Advertising Age released an infographic this week showcasing the America’s 25 biggest advertisers and the first thing I noticed was which brands were not on the list.
For example, where is Coca-Cola? This legendary software maker — the undisputed market leader in their category of products — and an iconic brand with a history of equally iconic advertising wasn’t on the list (Coke was the Cannes advertiser of the year this year).
These “megabrands,” as AdAge calls them, are ranked based on dollars spent on paid media. Let that sink in for a minute.
Dollars spent on paid media, which means the ranking is not based on results. It’s not based on leads, sales, customer retention, market share gained or even market research benchmarking awareness, resonance or message penetration. It’s how much they spend.
Who spends the most? AT&T topped the list:
For AT&T, the 2012 spending tally added up to $1.59 billion in measured media, making it the nation’s most-advertised brand, according to Ad Age DataCenter’s analysis of spending data from WPP’s Kantar Media.
And that’s what got me to thinking — so what? Whether spending on credit or cash, does writing big checks make a brand better?
Forbes’ Most Powerful Brands vs. AdAge’s Big Spenders
Enter the Forbes list of The World’s Most Powerful Brands, of which there are 100 and are determined “based on their financial metrics.” It seems how much a brand spends on advertising isn’t one of those financial metrics because while AT&T tops AdAge’s chart for ad spend, it tumbles twenty rungs to #21 on Forbes’ power list.
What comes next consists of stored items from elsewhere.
BeZn4Se3Te2 [Imm2, No. 44] by hybrid DFT (HSE06) -> computed band gap 2.13 eV
CsOsNO3 [Pnma, No. 62], (010) face, t_film = 10.9 Å by DFT-PBEsol -> surface energy 0.11 J/m²
HfTiN2Se [C2/m, No. 12] by DFT-PBEsol -> formation energy -1.55 eV per atom
Ag2Al2S3Se [C2, No. 5], Sb at the S position (Sb_S) (site 1 of 2), substituted fraction x = 1/12 by DFT (r2SCAN) -> net spin moment of the cell 1 μB, largest spin moment on one atom 0.260 μB
Ti2TaBi, slab model of the (110) surface, ≈12 Å thick, Bi → Sb substitution at the outermost Bi sites by DFT (LDA) -> work function 4.15 eV
IrPt8 [I4/mmm, No. 139], (001) face, t_film = 5.8 Å by optPBE-vdW -> density of states within about 0.2 eV of the Fermi level 1.719 states/eV per atom
Zr4Ag [I4/mmm, No. 139] by hybrid DFT (HSE06) (remark: doubtful: it includes the strain energy of another functional's geometry) -> formation energy 0.00 eV per atom
MgNiSi [P4/nmm], neutral Ni-on-Mg antisite, 48-atom cell by hybrid DFT (HSE06) -> density of states within about 0.4 eV of the Fermi level 0.392 states/eV per atom
Sc6FeCoAg4 [Amm2, No. 38] by DFT (r2SCAN) -> volume 18.2 Å³ per atom
famatinite (Cu3SbS4), Zr at the Sb position (Zr_Sb), substituted fraction x = 1/4 by hybrid DFT (HSE06) (remark: doubtful: it includes the strain energy of another functional's geometry) -> substitution energy -3.41 eV
Sr4CaAl9 [R-3m] by r2SCAN+D3(BJ) -> density of states within about 0.4 eV of the Fermi level 0.410 states/eV per atom
WSi3O8 [C222, No. 21] by CHGNet 0.3.0 (machine-learned potential) -> volume 10.0 Å³ per atom
MgCuAs [P3m1, No. 156], (11-20) face, t_film = 8.2 Å by HSE12s (remark: doubtful: it includes the strain energy of another functional's geometry) -> surface energy 0.59 J/m²
Zr2ZnAl, slab model of the (100) surface, approximately 11 Å in thickness, {110}-oriented with respect to the parent tetragonal axes by vdW-DF2 -> density of states within about 0.2 eV of the Fermi level 0.995 states/eV per atom
LaOAt, neutral vacancy on the At sublattice (V_At) in a sheet, 24 atoms/cell by DFT-PBEsol (remark: doubtful) -> ionization energy 3.27 eV
Pd4AuCu [P4/mmm], (101) surface, 10.7 Å film by hybrid DFT (HSE06) (remark: doubtful: it includes the strain energy of another functional's geometry) -> surface energy 1.44 J/m²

Ah, you say, but your comparing America’s top spenders to the most powerful brands in the world. Except, with a few exceptions, most of those brands are American.
Further, on the flip side, Apple tops Forbes’ list as the as the most powerful brand in the world and yet makes no appearance on AdAge’s list.
In fact just six of the 25 brands of AdAge’s biggest advertisers list make the top 25 brands on Forbes’ most powerful brands. Some brands like Geico, State Farm and JC Penny, spend a boatload of dollars on advertising and don’t appear anywhere in Forbes’ top 100.
What other brands are powerful, but didn’t make AdAge’s big spenders list besides Apple and Coca-Cola? Brands including IBM, Google, Intel, GE, BMW, Cisco, Oracle, Samsung, Disney, HP, Mercedes, Louis Vuitton, Gillette, Honda, Nokia, Nike, and Pepsi.
The world’s most powerful brands aren’t leading in terms of advertising spend and the brands that are leading in advertising spend are…well…leading in advertising spend.
As for Coca-Cola, I think they can bow gracefully and be silently grateful they weren’t on AdAge’s list. Or they could write about it. After all the company turned it’s home page into a magazine this year.